2. This is not related to if "buf" is initialized or not.
Now I'm suspecting this might be a kernel bug. Any pointer to further
triage?
--
Xi Ruoyao <[email protected]>
School of Aerospace Science and Technology, Xidian University
On Jan 24 2024, Xi Ruoyao wrote:
> Now I'm suspecting this might be a kernel bug. Any pointer to further
> triage?
Is this a regression?
--
Andreas Schwab, SUSE Labs, [email protected]
GPG Key fingerprint = 0196 BAD8 1CE9 1970 F4BE 1748 E4D4 88E3 0EEA B9D7
"And now for something completely different."
On Wed, 2024-01-24 at 12:59 +0100, Andreas Schwab wrote:
> On Jan 24 2024, Xi Ruoyao wrote:
>
> > Now I'm suspecting this might be a kernel bug.
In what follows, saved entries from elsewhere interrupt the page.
NbPd₄Pt₄ (I4/mmm, no. 139) | MS2 | calculated density 16.05 g/cm3 | DOS at the Fermi level 0.99 per eV per atom
ordered Cd₀.₂₅Zn₀.₇₅O (P3m1, no. 156) | DFT-r2SCAN | net magnetic moment μ 0.00 Bohr magnetons per atom
MoFeSi (Pnma, no. 62) | DFT-r2SCAN | V/N 13.1 Å3/atom
BiSc₃S₆ (P2₁/m, no. 11) | DFT-r2SCAN | calculated density 4.24 g/cm3 | energy relative to competing phases 47 meV per atom | cohesive energy per atom 4.92 eV/atom
Mg₈Hg₁₆CSe₁₆S₈ (P1, no. 1), non-spin-polarized | r2SCAN+rVV10 | computed E_g (direct) 0.74 eV
Sc₆Cu₂O (103̄) (P2₁/c, no. 14) | DFT-r2SCAN | work function 3.61 eV
SrMg₆In₂ (113) (P4/mmm, no. 123) | DFT-r2SCAN | E_surf 0.70 J/m2
népouite (nickel silicate hydroxide) (P31m, no. 157), (101̄2) slab | r2SCAN+U+rVV10 (remark: perhaps lowered by a distortion) | E_surf 1.06 J/m2
Pt2Mo-type MoNi₂ (013), slab: large | RPBE | DFT-RPBE adsorption energy E_ads of H -0.71 eV | DFT-RPBE adsorption energy E_ads of S -2.481 eV | DFT-RPBE ΔΔE_ads(H − S) 1.78 eV
Ti₃Te₂ (I4/mmm, no. 139) | DFT-r2SCAN | modulus of rigidity 25 GPa | elastic modulus (E) 62 GPa
CdZnGe₂Sb₄ (I4̄, no. 82) | r2SCAN+rVV10 | modulus of rigidity 27 GPa | elastic modulus (E) 69 GPa
Ag₂CdSiSe₃S (Cm, no. 8), zinc-for-silicon substitution (Zn_Si) | the study of a defect in HSE06 (with r2SCAN+rVV10's lattice and size correction) | E_A − E_VBM of the defect (HSE06) 0.52 eV | HSE06 depth of the defect's deepest level from the nearer band edge 0.58 eV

Calculated properties

Formula	Symmetry	System	Theory	Remark	Result
Si$_2$CGe	R3m	-	LDA	-	density of states within about 0.4 eV of the Fermi level 0.183 states/eV per atom
HfMoP	P$\bar{6}$2m	-	PBEsol	-	volume 15.3 Å³/atom
HfWO4	Cmmm	(010) surface, 10.5 Å film	PBE	-	work function 3.36 eV
TiTaGeSi$_3$	C2	(100) surface, 6.3 Å thick layer	PBEsol	-	work function 4.38 eV
Sc$_2$Sb$_2$Se$_3$Te$_3$	Pm	-	PBE	-	formation energy -0.80 eV/atom
Al3PAs2	P3m1	-	PBEsol0	-	calculated widest gap near the Fermi level 2.705 eV; calculated gap between filled and empty levels 2.705 eV
nevskite (bismuth monoselenide)	P$\bar{3}$m1	neutral Se antisite on the Bi site (site 3 of 3), 36-atom simulation cell	SCAN	doubtful	net spin moment of the cell 0.000 μB; largest spin moment on one atom 0.000 μB
MoGeSi	I4mm	-	PBE	doubtful: it includes the strain energy of another functional's geometry	formation energy -0.28 eV/atom
LiAl$_3$	I4/mmm	(100) surface, 6.1 Å thick layer	PBE	-	surface energy 0.90 J/m2
IrNiSi2	Pmn21	(100) surface, 5.2 Å film	PET-OMat-S (machine-learned potential)	-	surface energy 1.84 J/m2
HfZrSi$_2$O$_8$	I$\bar{4}$m2	neutral Si-site vacancy (site 2 of 2), 36-atom simulation cell	PBE	-	net spin moment of the cell 4 μB; largest spin moment on one atom 0.699 μB
HfPdSi	Pnma	(001) surface, 7.6 Å thick layer	PBE	-	surface energy 2.30 J/m2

Computed values

harmonic transition-state theory on RPBE//rev-vdW-DF2 run on the reaction CH3CCH* → CH3CC* + H* on Al-terminated RuAl(100) finished: log10 of the backward rate constant in s⁻¹ (300 °C, per site at unit coverages) = 7.7, log10 of the reaction probability per collision from the gas (300 °C) = -2.9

DFT results

1. MgMnOSe [Pm]: GGA-PBE largest spin moment on one atom 4.096 μB
2. MnBr$_{2}$ [C2/m, no. 12], at 1 GPa: GGA-PBE largest spin moment on one atom 4.275 μB [experiment: MnBr2 (CdI2 type, P-3m1) at ambient pressure: ordered moment = 5 μB (for Mn)]
3. CrNiF$_{4}$ [Cmmm, no. 65]: LDA+U (remark: not the ground state) largest spin moment on one atom 3.837 μB
4. Ba$_{2}$VO$_{4}$ [P2$_{1}$/c, no. 14]: PBE+U largest spin moment on one atom 0.950 μB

Any pointer to further
> > triage?
>
> Is this a regression?
Initially I guessed it was perhaps a Glibc regression related to the
newly introduced clone3 usage on MIPS, but it fails with Glibc-2.35 too.
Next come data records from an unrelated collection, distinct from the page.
Calculated properties

HSE06 predicts that the (100) facet of Ba-Sn-Bi compound Ba₂SnBi₂ (Cmc2₁, #36) (d_slab = 9.4 Å) has a nearest-neighbor distance averaged over all atoms of 3.173 Å, a distance between the top and bottom atomic planes of the slab of 8.006 Å and a minimum interatomic distance of 2.949 Å.
r2SCAN gives the (100) surface of Ta4MoC4 (I4/m) (10.4 Å film) a surface energy per unit area of 2.77 J/m^2.
PET-MAD-S 1.6 (machine-learned potential) gives Cu5Ge (Cmmm) a volume per atom of 12.1 Å^3/atom.
LDA gives scandium incorporated on the cadmium sublattice in chalcopyrite As₂CdGe (1 out of 10) (remark: doubtful: it includes the strain energy of another functional's geometry) a substitutional energy of -0.63 eV.
BEEF-vdW predicts that Pd substituting for Co (next to 9 Co and 3 Ni) in Co3Ni3Cu (R3m) (16.7% Pd) has a near-Fermi-level density of states (DOS, window half-width ≈ 0.4 eV) of 1.123 states/eV per atom, a spin polarization around the Fermi energy of -64.84 %, a net magnetic moment of the simulation cell (spin only) of 11.91 μB and a maximum spin magnetic moment on a single atom of 1.718 μB.
r2SCAN predicts that a neutral iridium vacancy defect in Zr-Ir-Co compound Zr₂IrCo (R3̄m, #166) (supercell size: 32 atoms) has a near-Fermi-level density of states (DOS, window half-width ≈ 0.4 eV) of 0.547 states/eV per atom, a net magnetic moment of the simulation cell (spin only) of 0.000 μB and a maximum spin magnetic moment on a single atom of 1.712 μB.
PBEsol predicts that silicon incorporated on the carbon sublattice (site 2 of 2) in titanium molybdenum carbide TiMoC₂ (R3m, #160) (dopant: Si, 7.14%) has a near-Fermi-level density of states (DOS, window half-width ≈ 0.4 eV) of 0.146 states/eV per atom.
MS0 predicts that an ultrathin sheet of GeI₂ (P6₃mc, #186) (1L) has a directionally averaged hole effective mass (harmonic mean) of 0.825 m0.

{"compound": "(21-30) TmCuSn surface", "space_group": "P63/mmc, hexagonal", "system": "terminated by Cu (out of CuSn), with Sn (out of CuSn) and 2 Tm beneath", "method": "r2SCAN", "E_surf [J/m^2]": 1.48}
{"compound": "(01-15) Th3N4 surface", "space_group": "R-3m, rhombohedral", "system": "N-terminated, with ThN beneath", "method": "r2SCAN", "E_surf [J/m^2]": 1.00}
{"compound": "(111) Ba3TaO6 surface", "space_group": "C2/m, monoclinic", "system": "O-terminated, with O, O and Ba beneath", "method": "r2SCAN", "E_surf [J/m^2]": 0.48}
{"compound": "(100) BaZnAsF surface", "space_group": "P4/nmm, tetragonal", "system": "BaZnAsF-terminated, with BaZnAsF beneath", "method": "r2SCAN", "E_surf [J/m^2]": 0.64}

{"formula": "amorphous InGaZnO₄ generated with a cooling rate of 3 K/ps", "case": "O atom (neighbours Ga at 1.88 Å (which has 4 O), Ga at 1.89 Å (3 O), Ga at 1.92 Å (4 O); 3.01 Å from the defect) at an O vacancy (charge 0; the missing O was bonded to 1 In and 2 Ga; nearest metals Ga at 1.7 Å, In at 1.9 Å, Ga at 2.4 Å, In at 3.3 Å and Ga at 3.4 Å)", "xc": "DFT-r2SCAN", "remark": "not checked against measurements; a learned potential made the glass; with the core hole its sign may differ", "initial-state O 1s binding-energy shift (relative to its element's mean in the defect-free film) [eV]": 0.04, "initial-state O 1s binding-energy shift (relative to the same atom without the defect) [eV]": -0.47}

Computed values

[HSE06 hybrid DFT] WZnO₄, ultrathin sheet, strained +1% along both in-plane axes: theoretical bandgap = 5.0 eV
[DFT (PBE)] Nb2SnMoS8, sheet, +0.8% uniaxial strain along a shortest lattice vector: theoretical bandgap = 0.0 eV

Not sure if this is a kernel regression, I'll try different kernels in
several hours (once I can physically access the system).
--
Xi Ruoyao <[email protected]>
School of Aerospace Science and Technology, Xidian University
On Wed, 2024-01-24 at 20:49 +0800, Xi Ruoyao wrote:
> On Wed, 2024-01-24 at 12:59 +0100, Andreas Schwab wrote:
> > On Jan 24 2024, Xi Ruoyao wrote:
> >
> > > Now I'm suspecting this might be a kernel bug. Any pointer to further
> > > triage?
> >
> > Is this a regression?
>
> Initially I guessed it was perhaps a Glibc regression related to the
> newly introduced clone3 usage on MIPS, but it fails with Glibc-2.35 too.
>
> Not sure if this is a kernel regression, I'll try different kernels in
> several hours (once I can physically access the system).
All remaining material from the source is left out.